THE RISE OF HISTORICAL CRITICISM
4. CHAPTER IV
(continued)
With any direct intervention of God in the normal development of
Man, he will have nothing to do: still less with any idea of
chance as a factor in the phenomena of life. Chance and miracles,
he says, are mere expressions for our ignorance of rational causes.
The spirit of rationalism which we recognised in Herodotus as a
vague uncertain attitude and which appears in Thucydides as a
consistent attitude of mind never argued about or even explained,
is by Polybius analysed and formulated as the great instrument of
historical research.
Herodotus, while believing on principle in the supernatural, yet
was sceptical at times. Thucydides simply ignored the
supernatural. He did not discuss it, but he annihilated it by
explaining history without it. Polybius enters at length into the
whole question and explains its origin and the method of treating
it. Herodotus would have believed in Scipio's dream. Thucydides
would have ignored it entirely. Polybius explains it. He is the
culmination of the rational progression of Dialectic. 'Nothing,'
he says, 'shows a foolish mind more than the attempt to account for
any phenomena on the principle of chance or supernatural
intervention.
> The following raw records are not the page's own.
ML-r²SCAN+rVV10 gives monoclinic Ag₂CeYSe₄ [C2/m, monoclinic] an electron effective mass of 3 electron masses.
ML-r2SCAN gives InAs2F11 [Ibam] an electron effective mass of 1.1 electron masses.
ML-r²SCAN+rVV10 predicts that cubic ordered Sn₀.₅Ge₀.₅Te₀.₇₅Se₀.₂₅ [Pn-3, cubic] has an electron effective mass of 0.3 electron masses.
ML-r²SCAN+U predicts that Ca6ZnMnO8 [P4/mmm] has an electron effective mass of 0.4 electron masses.
ML-HSE06 with spin-orbit coupling where it matters gives Ba3CaRuO6 [R-3c] (carriers: electrons) an electron effective mass of 5 electron masses.
ML-r2SCAN gives trigonal ordered Ba₀.₅Ca₀.₅Zn₀.₅Cd₀.₅TeS [P3m1, trigonal] an electron effective mass of 0.3 electron masses.
ML-r²SCAN+rVV10 gives monoclinic KErAg₄SnCl₁₀ [C2, monoclinic] an electron effective mass of 0.9 electron masses.
ML-r²SCAN+U predicts that orthorhombic disodium ditungstate (Na₂W₂O₇) [Pmna, orthorhombic] has an electron effective mass of 1.0 electron masses.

# ML estimates for known or invented materials

Task: estimate the ML-r2SCAN+rVV10 result for AsTeSe glass (atomic ratio As:Te:Se = 25:18:57) (remark: a learned potential made the glass).
Answer: formation energy E_f 0.02 eV/atom

Task: estimate the ML-r²SCAN result for SnAuSr (space group Pnma).
Answer: plasma frequency 3.53 eV

Task: estimate the ML model of a dielectric-dependent hybrid+SOC result for BaTiO3/LaLuO3 on GdScO3(001) (remark: this method failed a lab check).
Answer: VBO (BaTiO₃ relative to LaLuO₃) -0.22 eV

Task: estimate the ML-HSE06+SOC result for the interface of In₀.₁₂₅Al₀.₆₂₅Ga₀.₂₅As₀.₅Sb₀.₅ with In₀.₁₂₅Al₀.₆₂₅Ga₀.₂₅As, (001) orientation, at the in-plane lattice constant of In₀.₁₈₇₅Al₀.₂₅Ga₀.₅₆₂₅As₀.₄₃₇₅P₀.₅₆₂₅ (remark: this method failed a lab check).
Answer: CBO (In₀.₁₂₅Al₀.₆₂₅Ga₀.₂₅As relative to In₀.₁₂₅Al₀.₆₂₅Ga₀.₂₅As₀.₅Sb₀.₅) 0.12 eV

Q: What does ML-r2SCAN+rVV10 with HSE06 band edges give for the HfTe₂–monolayer WSe₂ interface (remark: this method failed a lab check)?
A: The electron Schottky barrier is 1.35 eV.

Q: What does ML-r2SCAN+rVV10 give for a neutral Te vacancy in LiMg2AlTe4 (space group I-42m) (Te-rich)?
A: The defect formation energy is 3.55 eV.

Task: estimate the ML-r2SCAN with HSE06 band edges result for the point defect Taᵢ in aluminum tantalate (AlTaO₄) (space group C2/m) (remark: further charges may be stable).
Answer: (0/−) charge transition level above the VBM 5.00 eV

Task: estimate the ML-HSE result for ZrLa₂N₂Te₂ (space group I4/mmm).
Answer: high-frequency dielectric constant ε_∞ 9.6

Q: What does ML-r²SCAN give for UTa2OS6Cl6 (space group P-1)?
A: The ε_∞ (r2SCAN) is 4.22.

Task: estimate the ML-GGA-PBEsol result for Ga₆CuIr₅ (001) (space group P2/m).
Answer: electron work function 4.82 eV

Task: estimate the ML-r2SCAN+rVV10 with HSE06 band edges result for Au(001) on top of LiGaO₂(010).
Answer: electron Schottky barrier 2.20 eV

Q: What does ML-r²SCAN give for GaRh12B6 (space group R-3m)?
A: The estimated VBM–CBM gap is 0.00 eV.

Q: What does an ML model of a dielectric-dependent hybrid+SOC give for SrZrO3/LaAl0.75Lu0.25O3 on PbHf0.25Ti0.75O3(001) (remark: this method failed a lab check)?
A: The VBO (SrZrO₃ relative to LaAl₀.₇₅Lu₀.₂₅O₃) is -0.67 eV.

Q: What does ML-r2SCAN and HSE06 give for PtSiO₄ (space group I4₁md)?
A: The high-frequency dielectric constant ε_∞ is 5.39.

Task: estimate the ML model of a learned potential result for Si₁₅Ta₁₁Al₇.₃O₆₂.₆N₄ glass.
Answer: ρ 4.05 g/cm³

Task: estimate the ML-r2SCAN+rVV10 result for Au₂LaSrAs₂ (100) (space group P2₁/m).
Answer: electron work function 2.97 eV

Q: What does ML-r2SCAN and r2SCAN+rVV10 give for Co₃NCl₁₆ (space group P2₁)?
A: The static ε_r is 5.36.

Task: estimate the ML-r2SCAN+rVV10 result for UY₃Rb₃Se₈ (space group R3̄m).
Answer: estimated VBM–CBM gap 0.75 eV

Q: What does ML-r2SCAN+rVV10 give for BiInO₃(010) on a CuInSe₂(101) substrate (remark: this method failed a lab check)?
A: The ideal work of separation (W_sep) is 0.94 J/m².

Task: estimate the ML-r2SCAN+rVV10 with HSE06 band edges result for V₈N(100) on a MoO₃(100) substrate (remark: this method failed a lab check).
Answer: electron Schottky barrier 0.19 eV

Q: What does ML-r2SCAN and HSE06 give for MoAlK₃O₁₀ (space group P4/nmm)?
A: The static ε_r is 7.3.

Task: estimate the ML-r²SCAN result for the dilute limit of Cu doping in fcc silver.
Answer: solution energy referenced to the solute's elemental chemical potential 0.42 eV

Q: What does ML-r²SCAN give for the (001) surface of Mg2RuO4 (space group P4122)?
A: The IP is 4.15 eV.

Task: estimate the ML-r2SCAN+rVV10 result for Sn₃₆.₇O₄₃N₂₀.₃ glass (remark: a learned potential made the glass).
Answer: ρ 6.43 g/cm³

Neural-network predictions for real and hypothetical materials.

[ML-r2SCAN+rVV10 with HSE06 band edges] tetragonal Al2GeSe4 (P4/mmm, tetragonal), missing aluminum atom (v(Al)) (remark: further charges may be stable): (0/1−) acceptor level above the valence band = 0.09 eV
[ML-r2SCAN+rVV10] Pb(111) on NiSi2(111) (fluorite structure) (remark: this method failed a lab check): work of separation (WoS) = 1.18 J m⁻²
[ML-r2SCAN] SrCa4Mg2 (Cmmm): unscreened plasma frequency = 3.83 eV
[ML-r2SCAN] a-SiO2/a-HfO2 (oxide layer: 75% C + 25% Mg) (remark: a learned potential made the glass; this method failed a lab check; the HfO2 is largely crystalline): threshold voltage shift ΔV_th = -0.544 V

Properties predicted by machine learning for real and hypothetical materials:

When Zr3Ra6S8O4 (I4/mmm, No. 139) is calculated with ML-r²SCANh, the static k value is 29.
We ran ML-r²SCAN+rVV10 on Fe2BaS4 (I422, No. 97) and found that its static k value is 11.
When TlNaF4 (I4_1/amd, No. 141) is calculated with ML-r²SCAN and r²SCAN+rVV10, the static k value is 9.
We ran ML-r²SCAN and r²SCAN+rVV10 on Rb2SeTe2 (Immm, No. 71) and found that its static k value is 11.
When MnPoO3 (P2/c) is calculated with ML-r²SCAN+U and HSE06, the static k value is 22.
When PbHgAgCsF8 (P-1, No. 2) is calculated with ML-DFT-r2SCAN, the static k value is 9.
We ran ML-DFT-r2SCAN on Mo2GaLiO8 (C2/c, No. 15) and found that its static k value is 14.
We ran ML-r²SCANh on Ga2BTa3O12 (P63/m) and found that its static k value is 13.
When CrKP2Se7 (P4_22_12, No. 94) is calculated with ML-r²SCAN and HSE06, the static k value is 9.
When Ga2Sr4O7 (P2_1/m, No. 11) is calculated with ML-DFT-r2SCAN, the static k value is 15.
We ran ML-DFT-r2SCAN on Ag3BiAl4O12 (Im-3) and found that its static k value is 23.
We ran ML-r²SCAN and HSE06 on Tc3Re2Cu3Cs4F33 (P2_1, No. 4) and found that its static k value is 5.9.
We ran ML-r²SCAN+U, with PBEsol+U's ε∞ on OsC4O4Cl2 (C2/c, No. 15) and found that its static k value is 4.3.
When Zn2I3Br (Pmm2, No. 25) is calculated with ML-HSEsol, the static k value is 6.3.
We ran ML-PBE0 on CaTiBi2O6 (R-3, No. 148) and found that its static k value is 58.
We ran ML-DFT-r2SCAN on La6CsPH2O13 (P-1, No. 2) and found that its static k value is 17.
We ran ML-DFT-r2SCAN on Na2AgInF6 (R3) and found that its static k value is 6.3.
When V2O5 (C2/m) is calculated with ML-DFT-r2SCAN, the static k value is 19.
We ran ML-DFT-r2SCAN on TmAl3C3 (P6_3/mmc, No. 194) and found that its static k value is 66.
When V2Zn3O8 (R-3m, No. 166) is calculated with ML-DFT-r2SCAN, the static k value is 15.
We ran ML-r²SCAN+U, with HSE06's ε∞ on La2MoO6 (C2/c) and found that its static k value is 18.
When In2Ba5Se6 (I-43m, No. 217) is calculated with ML-DFT-r2SCAN, the static k value is 15.
When GaRbCl4 (Pnma, No. 62) is calculated with ML-r²SCAN and r²SCAN+rVV10, the static k value is 5.3.
When Ga2Se5 (C2, No. 5) is calculated with ML-r²SCANh, the static k value is 13.
When C5H10N2O5 (C2/c, No. 15) is calculated with ML-PBE0, the static k value is 4.2.
When AlScBa2Se5 (Cmc2_1, No. 36) is calculated with ML-r²SCAN and r²SCAN+rVV10, the static k value is 13.
We ran ML-DFT-r2SCAN on cotunnite-type CaF2 and found that its static k value is 11.
We ran ML-DFT-r2SCAN on ZrBi12O20 (I23, No. 197) and found that its static k value is 49.
We ran ML-DFT-r2SCAN on BeSi24Ge10B2 (C2/m, No. 12) and found that its static k value is 13.
We ran ML-DFT-r2SCAN on CaHgTeIr2WO12 (P2_1, No. 4) and found that its static k value is 20.
We ran ML-r²SCAN and r²SCAN+rVV10 on BaLaAs2S6 (P21/c) and found that its static k value is 14.
We ran ML-r²SCAN+U and HSE06 on MnY2SbO7 (Imma, No. 74) and found that its static k value is 18.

History is a search for rational causes, and there
is nothing in the world - even those phenomena which seem to us the
most remote from law and improbable - which is not the logical and
inevitable result of certain rational antecedents.'
Some things, of course, are to be rejected a priori without
entering into the subject: 'As regards such miracles,' he says,
(15) 'as that on a certain statue of Artemis rain or snow never
falls though the statue stands in the open air, or that those who
enter God's shrine in Arcadia lose their natural shadows, I cannot
really be expected to argue upon the subject. For these things are
not only utterly improbable but absolutely impossible.'
'For us to argue reasonably on an acknowledged absurdity is as vain
a task as trying to catch water in a sieve; it is really to admit
the possibility of the supernatural, which is the very point at
issue.'
What Polybius felt was that to admit the possibility of a miracle
is to annihilate the possibility of history: for just as
scientific and chemical experiments would be either impossible or
useless if exposed to the chance of continued interference on the
part of some foreign body, so the laws and principles which govern
history, the causes of phenomena, the evolution of progress, the
whole science, in a word, of man's dealings with his own race and
with nature, will remain a sealed book to him who admits the
possibility of extra-natural interference.